[WHAT THIS TASK INVOLVES]
After reading the lines below, count those that contain "formation" and give the count alone.
[[ SOURCE RECORDS, beginning ]]
Measured properties

## Ni (Fm-3m, fcc, deduced from annealing stage III after irradiation)
Lab-measured results
vacancy migration energy: 1.03 eV

## KCl (cation vacancy, migration enthalpy, for K)
Lab-measured results
vacancy migration energy: 0.71 eV

## Ni (Fm-3m, fcc, diffusion activation energy minus positron vacancy formation energy)
Lab-measured results
vacancy migration energy: 1.32 eV

## LiF (for Li, 733 to 1113 K)
Lab-measured results
vacancy migration energy: 0.65 eV

## PbCl2 (for Cl)
Lab-measured results
vacancy migration energy: 0.2 eV

## LiCl (cation migration, for Li)
Lab-measured results
vacancy migration energy: 0.4 eV

## Si (doubly positive vacancy, cryogenic temperatures)
Lab-measured results
vacancy migration energy: 0.32 eV

## NaI (for Na, 673 to 833 K)
Lab-measured results
vacancy migration energy: 0.47 eV

## Mg (single-vacancy assignment uncertain)
Lab-measured results
vacancy migration energy: 0.52 eV

## Ge (p-type, Ga or In doped, electron irradiated, annealing stage I attributed to vacancy, for Ge, 80 to 140 K)
Lab-measured results
vacancy migration energy: 0.1 eV

## NaCl (anion vacancy; diffusion activation energy minus half Schottky energy, for Cl)
Lab-measured results
vacancy migration energy: 1.1 eV

## NaF (cation vacancy, for Na)
Lab-measured results
vacancy migration energy: 0.95 eV

## KBr (from doped material, for K)
Lab-measured results
vacancy migration energy: 0.667 eV

## NaCl (anion vacancy; diffusion activation energy minus half Schottky energy, for Cl)
Lab-measured results
vacancy migration energy: 1.2 eV

## Si (2+ charge state)
Lab-measured results
vacancy migration energy: 0.32 eV

## Pt (self-diffusion activation energy minus vacancy formation energy)
Lab-measured results
vacancy migration energy: 1.56 eV

## Cd (hcp, in the basal plane)
Lab-measured results
vacancy migration energy: 0.37 eV

## AgBr (migration enthalpy, for Ag)
Lab-measured results
vacancy migration energy: 0.325 eV

## Au
Lab-measured results
vacancy migration energy: 0.85 eV

## NaCl (anion diffusion activation energy minus half the Schottky energy, for Cl)
Lab-measured results
vacancy migration energy: 1.1 eV

## Si (n-type, double negative charge state)
Lab-measured results
vacancy migration energy: 0.18 eV

## ZnSe (Zn vacancy, annealing at about 150 C, for Zn)
Lab-measured results
vacancy migration energy: 1.26 eV

## AgBr (Fm-3m, rocksalt, Debye-Hückel corrected, for Ag)
Lab-measured results
vacancy migration energy: 0.3 eV

## Si (doubly negatively charged vacancy, electron-irradiated)
Lab-measured results
vacancy migration energy: 0.18 eV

| Compound | Eg (eV) |
|---|---|
| Li2PbSiS4 | 2.51 |
| Na4MgSi2Se6 | 2.85 |
| CaAl2Si2 | 0 |
| TaReSi | 0 |
| praseodymium monosilicide | 0 |
| EuCu2SiS4 | 2.36 |
| Lu2Fe3Si5 | 0 |
| TiSiRu2 | 0.24 |
| LaPt2Si2 | 0 |
| bismuth silicon oxide | 3.25 |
Some typical values of the band gap are 2.87 eV for Li₂ZnSnS₄, 1.95 eV for Cu₂BaSnS₄, 0.93 eV for Cu₂Sn₃S₇, 0.11 eV for Pb0.83Sn0.17Se, 1.98 eV for Cu2ZnSn0.3Ge0.7S4 and 2.05 eV for Mg₂SnS₄.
[[ SOURCE RECORDS, end ]]
[REPLY]
2